Search code examples
parsingescapingpegpegjs

Peg parser - support for escape characters


I'm working on a Peg parser. Among other structures, it needs to parse a tag directive. A tag can contain any character. If you want the tag to include a curly brace } you can escape it with a backslash. If you need a literal backslash, that should also be escaped. I tried to implement this inspired by the Peg grammer for JSON: https://github.com/pegjs/pegjs/blob/master/examples/json.pegjs

There are two problems:

  • an escaped backslash results in two backslash characters instead of one. Example input:
{ some characters but escape with a \\ }
  • the parser breaks on an escaped curly \}. Example input:
{ some characters but escape \} with a \\ }

The relevant grammer is:

Tag
  = "{" _ tagContent:$(TagChar+) _ "}" {
  return { type: "tag", content: tagContent }
}

TagChar
  = [^\}\r\n]
  / Escape
    sequence:(
        "\\" { return {type: "char", char: "\\"}; }
      / "}" { return {type: "char", char: "\x7d"}; }
    )
    { return sequence; }
    
_ "whitespace"
  = [ \t\n\r]*
  
Escape
  = "\\"

You can easily test grammar and test input with the online PegJS sandbox: https://pegjs.org/online

I hope somebody has an idea to resolve this.


Solution

  • These errors are both basically typos.

    The first problem is the character class in your regular expression for tag characters. In a character class, \ continues to be an escape character, so [^\}\r\n] matches any character other than } (written with an unnecessary backslash escape), carriage return or newline. \ is such a character, so it's matched by the character class, and Escape is never tried.

    Since your pattern for tag characters doesn't succeed in recognising \ as an Escape, the tag { \\ } is parsed as four characters (space, backslash, backslash, space) and the tag { \} } is parsed as terminating on the first }, creating a syntax error.

    So you should fix the character class to [^}\\\r\n] (I put the closing brace first in order to make it easier to read the falling timber.

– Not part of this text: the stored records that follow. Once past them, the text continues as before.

Relaxed structures: P63/mmc Ta2AlC(0001) on R3m BaTiO3(11-20)

11 cells of Ta2AlC(0001) on 4 of BaTiO3(11-20), with [5-4-10] along [1-10-1]; the film is strained by +3.8% and −2.5% in the plane and −0.1% along its normal. The learned potential PET-MAD placed the film on the substrate, for up to three pairs of terminations. DFT then relaxed up to 6 Å on each side of the interface, with the rest of the substrate held and the rest of the film rigid, and the same atoms of each slab alone.

The interface (22 Al, 28 Ba, 22 C, 84 O, 44 Ta and 28 Ti atoms), relaxed in r2SCAN+rVV10:
228
Lattice="8.0031 0 0 0.0307 11.3289 0 0 0 46.08" pbc="T T F"
O 1.975 4.232 6.673
O 5.977 4.232 6.673
O 1.99 9.896 6.673
O 5.992 9.896 6.673
Ba 3.998 5.642 7.705
Ba 7.999 5.642 7.705
Ba 4.013 11.307 7.705
Ba 8.014 11.307 7.705
O 3.96 2.667 7.849
O 7.962 2.667 7.849
O 3.976 8.331 7.849
O 7.977 8.331 7.849
Ti 2.004 3.031 7.928
Ti 6.006 3.031 7.928
Ti 2.02 8.695 7.928
Ti 6.021 8.695 7.928
O 1.957 1.244 9.189
O 5.959 1.244 9.189
O 1.973 6.909 9.189
O 5.974 6.909 9.189
O 1.97 4.158 9.34
O 5.972 4.158 9.34
O 1.986 9.822 9.34
O 5.987 9.822 9.34
Ti 2.058 0.079 10.647
Ti 6.06 0.079 10.647
Ti 2.073 5.744 10.647
Ti 6.075 5.744 10.647
Ba 4.006 2.823 10.703
Ba 8.008 2.823 10.703
O 3.941 5.612 10.65
O 7.942 5.612 10.65
Ba 4.021 8.488 10.703
Ba 8.023 8.488 10.703
O 3.956 11.277 10.65
O 7.958 11.277 10.65
O 1.961 1.338 12.068
O 5.963 1.338 12.068
O 1.969 4.17 12.103
O 5.971 4.17 12.103
O 1.977 7.002 12.068
O 5.978 7.002 12.068
O 1.984 9.834 12.103
O 5.986 9.834 12.103
O 3.941 2.771 13.499
O 7.943 2.771 13.499
Ti 2.047 2.886 13.499
Ti 6.048 2.886 13.499
Ba 4.014 5.661 13.499
Ba 8.016 5.661 13.499
O 3.957 8.436 13.499
O 7.958 8.436 13.499
Ti 2.062 8.551 13.499
Ti 6.064 8.551 13.499
Ba 4.03 11.325 13.499
Ba 8.031 11.325 13.499
O 1.961 1.338 14.93
O 5.963 1.338 14.93
O 1.969 4.17 14.895
O 5.971 4.17 14.895
O 1.977 7.002 14.93
O 5.978 7.002 14.93
O 1.984 9.834 14.895
O 5.986 9.834 14.895
Ti 2.039 0.054 16.326
Ti 6.041 0.054 16.326
Ba 4.007 2.829 16.326
Ba 8.008 2.829 16.326
O 3.949 5.604 16.326
O 7.95 5.604 16.326
Ti 2.054 5.718 16.326
Ti 6.056 5.718 16.326
Ba 4.022 8.493 16.326
Ba 8.024 8.493 16.326
O 3.964 11.268 16.326
O 7.966 11.268 16.326
O 1.961 1.338 17.722
O 5.963 1.338 17.722
O 1.977 7.002 17.722
O 5.978 7.002 17.722
O 1.969 4.17 17.757
O 5.971 4.17 17.757
O 1.984 9.834 17.757
O 5.986 9.834 17.757
O 3.941 2.771 19.153
O 7.943 2.771 19.153
Ti 2.047 2.886 19.153
Ti 6.048 2.886 19.153
Ba 4.014 5.661 19.153
Ba 8.016 5.661 19.153
O 3.957 8.436 19.153
O 7.958 8.436 19.153
Ti 2.062 8.551 19.153
Ti 6.064 8.551 19.153
Ba 4.03 11.325 19.153
Ba 8.031 11.325 19.153
O 5.996 4.223 20.533
O 1.96 1.381 20.649
O 1.991 4.221 20.598
O 1.989 7.054 20.626
O 5.994 7.078 20.604
O 1.997 9.89 20.587
O 6.007 9.897 20.604
O 5.976 1.386 20.66
Ti 2.018 5.672 21.897
Ba 4.038 8.46 21.918
Ba 7.978 8.464 21.898
Ti 2.025 11.307 21.902
Ti 5.967 0.056 21.965
Ba 4.022 2.806 21.991
Ba 7.973 2.819 22.009
O 0.034 5.644 22.012
O 3.98 5.642 21.955
Ti 5.964 5.576 21.965
O 3.998 11.293 21.99
O 7.995 11.294 22.042
O 5.958 4.235 23.239
O 2.143 4.163 23.542
O 2.079 7.075 23.5
O 2.024 9.883 23.451
O 2.084 1.364 23.574
O 5.938 1.35 23.561
O 5.872 7.037 23.551
O 5.876 9.828 23.558
Ba 0.026 5.578 24.647
O 7.945 8.407 24.708
Ti 1.904 8.501 24.692
Ba 3.99 11.228 24.746
Ba 7.991 11.312 24.7
O 0.136 2.788 24.82
Ti 1.993 2.759 24.763
Ba 4.036 5.585 24.77
Ti 6.153 8.439 24.756
Ti 6.065 2.729 25.146
O 4.016 2.659 25.437
O 3.527 8.526 25.564
O 6.147 4.439 25.793
O 1.478 9.97 26.385
O 6.002 9.31 26.529
O 1.833 4.967 26.573
Ta 4.15 2.335 27.612
Ta 2.694 8.624 27.613
Ta 1.945 0.28 27.806
Ta 1.201 3.408 27.841
Ta 6.271 4.431 27.766
Ta 7.857 9.607 27.84
Ta 7.014 1.411 27.881
Ta 0.573 6.516 27.875
Ta 5.606 7.548 27.859
Ta 4.937 10.641 27.904
Ta 3.392 5.519 27.971
C 3.64 0.695 29.03
C 5.801 2.745 29.048
C 2.943 3.714 28.994
C 0.014 4.787 29.033
C 7.318 7.906 29.036
C 4.402 8.909 29.013
C 0.757 1.665 29.065
C 5.151 5.807 29.093
C 2.228 6.898 29.062
C 1.537 9.931 29.075
C 6.638 10.954 29.054
Ta 5.357 1.02 30.297
Ta 2.484 2.036 30.267
Ta 7.556 3.069 30.298
Ta 4.641 4.087 30.288
Ta 1.731 5.11 30.307
Ta 6.848 6.159 30.284
Ta 3.939 7.208 30.309
Ta 1.034 8.22 30.288
Ta 6.125 9.243 30.313
Ta 3.225 10.269 30.277
Ta 0.308 11.308 30.306
Al 2.024 0.311 32.515
Al 7.119 1.341 32.515
Al 4.212 2.371 32.515
Al 1.304 3.401 32.515
Al 6.4 4.431 32.515
Al 3.493 5.461 32.515
Al 0.585 6.491 32.515
Al 5.681 7.521 32.515
Al 2.773 8.551 32.515
Al 7.869 9.58 32.515
Al 4.962 10.61 32.515
Ta 5.395 1.007 34.737
Ta 2.487 2.037 34.737
Ta 7.583 3.067 34.737
Ta 4.676 4.097 34.737
Ta 1.768 5.127 34.737
Ta 6.864 6.157 34.737
Ta 3.956 7.186 34.737
Ta 1.049 8.216 34.737
Ta 6.145 9.246 34.737
Ta 3.237 10.276 34.737
Ta 0.33 11.306 34.737
C 3.685 0.664 35.993
C 0.778 1.694 35.993
C 5.873 2.724 35.993
C 2.966 3.754 35.993
C 0.059 4.784 35.993
C 5.154 5.814 35.993
C 2.247 6.844 35.993
C 7.342 7.874 35.993
C 4.435 8.904 35.993
C 1.528 9.934 35.993
C 6.623 10.964 35.993
Ta 1.971 0.325 37.237
Ta 7.067 1.355 37.237
Ta 4.159 2.385 37.237
Ta 1.252 3.415 37.237
Ta 6.348 4.445 37.237
Ta 3.44 5.475 37.237
Ta 0.533 6.505 37.237
Ta 5.629 7.535 37.237
Ta 2.721 8.565 37.237
Ta 7.817 9.595 37.237
Ta 4.909 10.624 37.237
Al 5.361 1.016 39.453
Al 2.454 2.046 39.453
Al 7.549 3.076 39.453
Al 4.642 4.106 39.453
Al 1.735 5.136 39.453
Al 6.83 6.166 39.453
Al 3.923 7.195 39.453
Al 1.015 8.226 39.453
Al 6.111 9.255 39.453
Al 3.204 10.285 39.453
Al 0.296 11.315 39.453

The strained slab of P63/mmc Ta2AlC(0001) alone (22 Al, 22 C and 44 Ta atoms), relaxed in r2SCAN+rVV10:
88
Lattice="8.0031 0 0 0.0307 11.3289 0 0 0 25.6" pbc="T T F"
Ta 1.941 0.395 7.036
Ta 7.037 1.425 7.036
Ta 4.13 2.455 7.036
Ta 1.222 3.485 7.036
Ta 6.318 4.515 7.036
Ta 3.41 5.545 7.036
Ta 0.503 6.575 7.036
Ta 5.599 7.605 7.036
Ta 2.691 8.635 7.036
Ta 7.787 9.664 7.036
Ta 4.879 10.694 7.036
C 3.652 0.728 8.211
C 0.745 1.758 8.211
C 5.84 2.788 8.211
C 2.933 3.818 8.211
C 0.025 4.848 8.211
C 5.121 5.878 8.211
C 2.214 6.908 8.211
C 7.309 7.938 8.211
C 4.402 8.968 8.211
C 1.494 9.998 8.211
C 6.59 11.027 8.211
Ta 0.266 0.033 9.468
Ta 5.362 1.063 9.468
Ta 2.454 2.093 9.468
Ta 7.55 3.123 9.468
Ta 4.642 4.153 9.468
Ta 1.735 5.183 9.468
Ta 6.831 6.213 9.468
Ta 3.923 7.242 9.468
Ta 1.016 8.272 9.468
Ta 6.111 9.302 9.468
Ta 3.204 10.332 9.468
Al 2.013 0.374 11.695
Al 7.108 1.403 11.695
Al 4.201 2.433 11.695
Al 1.293 3.463 11.695
Al 6.389 4.493 11.695
Al 3.482 5.523 11.695
Al 0.574 6.553 11.695
Al 5.67 7.583 11.695
Al 2.763 8.613 11.695
Al 7.858 9.643 11.695
Al 4.951 10.673 11.695
Ta 0.288 0.039 13.917
Ta 5.384 1.069 13.917
Ta 2.476 2.099 13.917
Ta 7.572 3.129 13.917
Ta 4.665 4.159 13.917
Ta 1.757 5.189 13.917
Ta 6.853 6.219 13.917
Ta 3.945 7.249 13.917
Ta 1.038 8.278 13.917
Ta 6.134 9.308 13.917
Ta 3.226 10.338 13.917
C 3.674 0.727 15.173
C 0.767 1.757 15.173
C 5.862 2.787 15.173
C 2.955 3.816 15.173
C 0.048 4.846 15.173
C 5.143 5.876 15.173
C 2.236 6.906 15.173
C 7.331 7.936 15.173
C 4.424 8.966 15.173
C 1.517 9.996 15.173
C 6.612 11.026 15.173
Ta 1.96 0.388 16.417
Ta 7.056 1.417 16.417
Ta 4.148 2.447 16.417
Ta 1.241 3.477 16.417
Ta 6.337 4.507 16.417
Ta 3.429 5.537 16.417
Ta 0.522 6.567 16.417
Ta 5.617 7.597 16.417
Ta 2.71 8.627 16.417
Ta 7.806 9.657 16.417
Ta 4.898 10.687 16.417
Al 0.255 0.048 18.633
Al 5.35 1.078 18.633
Al 2.443 2.108 18.633
Al 7.538 3.138 18.633
Al 4.631 4.168 18.633
Al 1.724 5.198 18.633
Al 6.819 6.228 18.633
Al 3.912 7.258 18.633
Al 1.004 8.288 18.633
Al 6.1 9.318 18.633
Al 3.193 10.348 18.633

The interface (22 Al, 28 Ba, 22 C, 84 O, 44 Ta and 28 Ti atoms), relaxed in r2SCAN+rVV10:
228
Lattice="8.0031 0 0 0.0307 11.3289 0 0 0 46.08" pbc="T T F"
O 1.975 4.232 6.606
O 5.977 4.232 6.606
O 1.99 9.896 6.606
O 5.992 9.896 6.606
Ba 3.998 5.642 7.638
Ba 7.999 5.642 7.638
Ba 4.013 11.307 7.638
Ba 8.014 11.307 7.638
O 3.96 2.667 7.781
O 7.962 2.667 7.781
O 3.976 8.331 7.781
O 7.977 8.331 7.781
Ti 2.004 3.031 7.861
Ti 6.006 3.031 7.861
Ti 2.02 8.695 7.861
Ti 6.021 8.695 7.861
O 1.957 1.244 9.122
O 5.959 1.244 9.122
O 1.973 6.909 9.122
O 5.974 6.909 9.122
O 1.97 4.158 9.272
O 5.972 4.158 9.272
O 1.986 9.822 9.272
O 5.987 9.822 9.272
Ti 2.058 0.079 10.58
Ti 6.06 0.079 10.58
Ba 4.006 2.823 10.636
Ba 8.008 2.823 10.636
O 3.941 5.612 10.583
O 7.942 5.612 10.583
Ti 2.073 5.744 10.58
Ti 6.075 5.744 10.58
Ba 4.021 8.488 10.636
Ba 8.023 8.488 10.636
O 3.956 11.277 10.583
O 7.958 11.277 10.583
O 1.961 1.338 12.001
O 5.963 1.338 12.001
O 1.969 4.17 12.036
O 5.971 4.17 12.036
O 1.977 7.002 12.001
O 5.978 7.002 12.001
O 1.984 9.834 12.036
O 5.986 9.834 12.036
O 3.941 2.771 13.432
O 7.943 2.771 13.432
Ti 2.047 2.886 13.432
Ti 6.048 2.886 13.432
Ba 4.014 5.661 13.432
Ba 8.016 5.661 13.432
O 3.957 8.436 13.432
O 7.958 8.436 13.432
Ti 2.062 8.551 13.432
Ti 6.064 8.551 13.432
Ba 4.03 11.325 13.432
Ba 8.031 11.325 13.432
O 1.969 4.17 14.828
O 5.971 4.17 14.828
O 1.984 9.834 14.828
O 5.986 9.834 14.828
O 1.961 1.338 14.863
O 5.963 1.338 14.863
O 1.977 7.002 14.863
O 5.978 7.002 14.863
Ti 2.039 0.054 16.259
Ti 6.041 0.054 16.259
Ba 4.007 2.829 16.259
Ba 8.008 2.829 16.259
O 3.949 5.604 16.259
O 7.95 5.604 16.259
Ti 2.054 5.718 16.259
Ti 6.056 5.718 16.259
Ba 4.022 8.493 16.259
Ba 8.024 8.493 16.259
O 3.964 11.268 16.259
O 7.966 11.268 16.259
O 1.961 1.338 17.654
O 5.963 1.338 17.654
O 1.969 4.17 17.69
O 5.971 4.17 17.69
O 1.977 7.002 17.654
O 5.978 7.002 17.654
O 1.984 9.834 17.69
O 5.986 9.834 17.69
O 3.941 2.771 19.085
O 7.943 2.771 19.085
Ti 2.047 2.886 19.085
Ti 6.048 2.886 19.085
Ba 4.014 5.661 19.085
Ba 8.016 5.661 19.085
O 3.957 8.436 19.085
O 7.958 8.436 19.085
Ti 2.062 8.551 19.085
Ti 6.064 8.551 19.085
Ba 4.03 11.325 19.085
Ba 8.031 11.325 19.085
O 1.974 4.19 20.499
O 5.967 4.189 20.525
O 1.999 9.874 20.502
O 5.999 9.877 20.514
O 1.968 1.365 20.574
O 5.97 1.362 20.573
O 1.984 7.015 20.566
O 5.983 7.019 20.559
Ti 2.015 0.018 21.896
Ba 0.008 2.785 21.913
Ba 3.985 2.788 21.909
O 7.943 5.581 21.922
Ti 2.045 5.653 21.9
Ti 6.047 5.672 21.866
Ba 0.044 8.454 21.875
Ba 4.016 8.456 21.865
Ti 6.048 11.321 21.862
O 3.958 5.58 21.951
O 3.984 11.279 21.963
O 7.98 11.27 21.955
O 1.924 4.124 23.326
O 1.993 9.798 23.312
O 6.006 9.827 23.349
O 1.96 6.908 23.412
O 5.995 6.927 23.391
O 1.926 1.293 23.461
O 5.968 1.297 23.465
O 5.973 4.151 23.455
O 3.956 8.281 24.574
Ti 2.129 8.522 24.628
Ti 6.109 8.48 24.576
O 3.893 2.719 24.724
Ti 6.028 2.769 24.66
Ti 2.06 2.851 24.741
Ba 0.023 5.586 24.691
Ba 3.993 5.564 24.715
O 7.983 8.376 24.686
Ba 0.068 11.236 24.741
Ba 4.023 11.237 24.752
O 7.864 2.705 24.886
O 1.903 4.303 26.057
O 2.233 9.768 26.053
O 5.861 9.386 26.167
O 5.735 3.517 26.497
Al 2.138 1.569 27.695
Al 6.979 2.743 27.74
Al 1.511 4.558 27.773
Al 6.329 6.023 27.79
Al 2.627 9.827 27.78
Al 5.139 0.64 27.918
Al 4.445 3.526 27.855
Al 3.53 6.939 27.858
Al 0.643 7.605 27.868
Al 5.77 8.957 27.867
Al 7.746 11.155 28
Ta 7.635 4.412 29.935
Ta 3.253 0.246 30.012
Ta 2.567 3.33 29.99
Ta 4.718 5.421 30.01
Ta 3.995 8.523 30.012
Ta 1.07 9.533 29.995
Ta 0.366 1.333 30.073
Ta 5.474 2.322 30.079
Ta 1.827 6.427 30.063
Ta 6.903 7.503 30.071
Ta 6.185 10.577 30.104
C 6.656 0.973 31.318
C 3.734 1.985 31.27
C 0.828 3.065 31.251
C 5.937 4.072 31.257
C 3.019 5.064 31.265
C 0.092 6.11 31.265
C 5.18 7.149 31.273
C 2.28 8.181 31.263
C 7.389 9.215 31.307
C 4.462 10.236 31.296
C 1.569 11.261 31.265
Ta 4.92 0.633 32.539
Ta 2.021 1.668 32.515
Ta 7.124 2.715 32.527
Ta 4.21 3.724 32.512
Ta 1.297 4.754 32.506
Ta 6.394 5.779 32.516
Ta 3.484 6.807 32.519
Ta 0.579 7.844 32.527
Ta 5.663 8.868 32.535
Ta 2.753 9.902 32.517
Ta 7.875 10.935 32.546
Al 3.18 0.298 34.744
Al 0.272 1.328 34.744
Al 5.368 2.358 34.744
Al 2.461 3.388 34.744
Al 7.556 4.418 34.744
Al 4.649 5.448 34.744
Al 1.742 6.478 34.744
Al 6.837 7.508 34.744
Al 3.93 8.537 34.744
Al 1.022 9.567 34.744
Al 6.118 10.597 34.744
Ta 4.907 0.634 36.947
Ta 1.999 1.664 36.947
Ta 7.095 2.694 36.947
Ta 4.188 3.724 36.947
Ta 1.28 4.754 36.947
Ta 6.376 5.784 36.947
Ta 3.468 6.814 36.947
Ta 0.561 7.844 36.947
Ta 5.657 8.874 36.947
Ta 2.749 9.903 36.947
Ta 7.845 10.933 36.947
C 6.622 0.973 38.197
C 3.715 2.003 38.197
C 0.807 3.033 38.197
C 5.903 4.063 38.197
C 2.995 5.093 38.197
C 0.088 6.123 38.197
C 5.184 7.153 38.197
C 2.276 8.182 38.197
C 7.372 9.212 38.197
C 4.465 10.242 38.197
C 1.557 11.272 38.197
Ta 3.224 0.287 39.473
Ta 0.317 1.317 39.473
Ta 5.412 2.347 39.473
Ta 2.505 3.377 39.473
Ta 7.601 4.407 39.473
Ta 4.693 5.436 39.473
Ta 1.786 6.466 39.473
Ta 6.882 7.496 39.473
Ta 3.974 8.526 39.473
Ta 1.067 9.556 39.473
Ta 6.162 10.586 39.473

The strained slab of P63/mmc Ta2AlC(0001) alone (22 Al, 22 C and 44 Ta atoms), relaxed in r2SCAN+rVV10:
88
Lattice="8.0031 0 0 0.0307 11.3289 0 0 0 25.6" pbc="T T F"
Al 5.018 0.585 6.972
Al 2.111 1.614 6.973
Al 7.206 2.645 6.973
Al 4.298 3.675 6.973
Al 1.391 4.705 6.973
Al 6.487 5.735 6.973
Al 3.579 6.765 6.973
Al 0.673 7.795 6.973
Al 5.768 8.825 6.973
Al 2.86 9.854 6.973
Al 7.956 10.884 6.973
Ta 3.296 0.24 9.199
Ta 0.388 1.27 9.199
Ta 5.484 2.3 9.198
Ta 2.576 3.33 9.199
Ta 7.672 4.36 9.198
Ta 4.765 5.39 9.199
Ta 1.857 6.42 9.199
Ta 6.953 7.45 9.199
Ta 4.045 8.48 9.199
Ta 1.138 9.509 9.199
Ta 6.234 10.539 9.199
C 6.666 0.939 10.441
C 3.758 1.969 10.441
C 0.851 2.999 10.441
C 5.946 4.028 10.441
C 3.039 5.058 10.441
C 0.132 6.088 10.441
C 5.227 7.118 10.441
C 2.32 8.148 10.441
C 7.415 9.178 10.441
C 4.508 10.208 10.441
C 1.601 11.238 10.441
Ta 4.951 0.604 11.693
Ta 2.043 1.634 11.693
Ta 7.139 2.664 11.693
Ta 4.232 3.694 11.693
Ta 1.324 4.724 11.693
Ta 6.42 5.754 11.693
Ta 3.513 6.784 11.693
Ta 0.605 7.814 11.693
Ta 5.701 8.844 11.693
Ta 2.793 9.873 11.693
Ta 7.889 10.903 11.693
Al 3.219 0.264 13.907
Al 0.312 1.294 13.907
Al 5.407 2.324 13.907
Al 2.5 3.354 13.907
Al 7.596 4.384 13.907
Al 4.688 5.414 13.907
Al 1.781 6.444 13.907
Al 6.876 7.474 13.907
Al 3.969 8.504 13.907
Al 1.062 9.534 13.907
Al 6.157 10.563 13.907
Ta 4.946 0.601 16.11
Ta 2.038 1.63 16.11
Ta 7.134 2.66 16.11
Ta 4.227 3.69 16.11
Ta 1.319 4.72 16.11
Ta 6.415 5.75 16.11
Ta 3.508 6.78 16.11
Ta 0.6 7.81 16.11
Ta 5.696 8.84 16.11
Ta 2.788 9.87 16.11
Ta 7.884 10.9 16.11
C 6.661 0.939 17.36
C 3.754 1.969 17.36
C 0.846 2.999 17.36
C 5.942 4.029 17.36
C 3.035 5.059 17.36
C 0.127 6.089 17.36
C 5.223 7.119 17.36
C 2.316 8.149 17.36
C 7.411 9.179 17.36
C 4.504 10.208 17.36
C 1.596 11.238 17.36
Ta 3.264 0.253 18.636
Ta 0.356 1.283 18.636
Ta 5.452 2.313 18.636
Ta 2.544 3.343 18.636
Ta 7.64 4.373 18.636
Ta 4.733 5.403 18.636
Ta 1.825 6.433 18.636
Ta 6.921 7.463 18.636
Ta 4.013 8.492 18.636
Ta 1.106 9.522 18.636
Ta 6.202 10.552 18.636

Si 4.736 -6.129 10.207
Si 10.214 -6.125 10.211
Si 7.497 -3.367 10.204
Si 8.789 -12.972 11.533
Si 11.553 -15.711 11.553
Si 14.309 -12.939 11.556
Si 6.124 -10.217 11.594
Si 11.565 -10.192 11.557
Si 8.85 -7.487 11.593
Si 12.936 -11.565 12.909
Si 10.215 -8.849 12.963
Si 7.488 -6.122 12.961
Si 14.305 -15.704 14.315
Si 11.562 -12.935 14.279
Si 8.793 -10.194 14.317

A periodic cell (NiSi53, charge -2, net moment 2 μB), relaxed in DD-RSH-CAM:
54
Lattice="8.1665 -8.1665 0 8.1665 0 8.1665 0 -8.1665 8.1665" pbc="T T T"
Si 7.531 -6.169 1.984
Si 4.763 -3.403 2.017
Si 1.995 -0.636 1.984
Si 8.891 -10.182 3.38
Si 6.152 -7.44 3.381
Si 3.406 -4.759 3.413
Si 7.491 -8.842 4.728
Si 10.206 -6.129 4.733
Si 4.772 -6.144 4.753
Si 2.023 -3.392 4.754
Si 7.505 -3.41 4.755
Si 4.756 -0.66 4.756
Si 8.889 -12.922 6.134
Si 6.137 -10.194 6.128
Si 11.572 -10.211 6.132
Si 8.845 -7.486 6.117
Si 3.41 -7.443 6.135
Si 6.121 -4.763 6.13
Si 7.485 -11.582 7.482
Si 4.749 -8.848 7.483
Si 10.206 -8.843 7.486
Si 2.102 -6.064 7.469
Si 7.488 -6.127 7.488
Si 12.945 -6.123 7.482
Si 4.765 -3.403 7.505
Si 10.21 -3.389 7.483
Si 7.445 -0.722 7.489
Ni 8.859 -15.638 8.702
Si 11.582 -12.917 8.838
Si 14.282 -10.216 8.833
Si 6.139 -12.945 8.883
Si 3.387 -10.194 8.884
Si 8.846 -10.214 8.855
Si 6.118 -7.488 8.856
Si 11.578 -7.486 8.855
Si 8.848 -4.757 8.857
Si 10.205 -11.583 10.214
Si 7.488 -8.845 10.215
Si 12.951 -8.842 10.213
Si 4.748 -6.128 10.213
Si 10.207 -6.127 10.213
Si 7.488 -3.384 10.212
Si 11.542 -15.696 11.549
Si 8.805 -12.957 11.55
Si 14.298 -12.936 11.574
Si 6.117 -10.214 11.58
Si 11.565 -10.2 11.575
Si 8.847 -7.486 11.597
Si 12.932 -11.567 12.934
Si 10.21 -8.848 12.96
Si 7.484 -6.124 12.961
Si 14.287 -15.697 14.308
Si 11.559 -12.94 14.294
Si 8.804 -10.213 14.306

The order is irrelevant.)

    Once you do that, you'll find that the parser still returns the string with the backslashes intact. That's because of the $ in your Tag pattern: "{" _ tagContent:$(TagChar+) _ "}". According to the documentation, the meaning of the $ operator is: (emphasis added)

    $ expression

    Try to match the expression. If the match succeeds, return the matched text instead of the match result.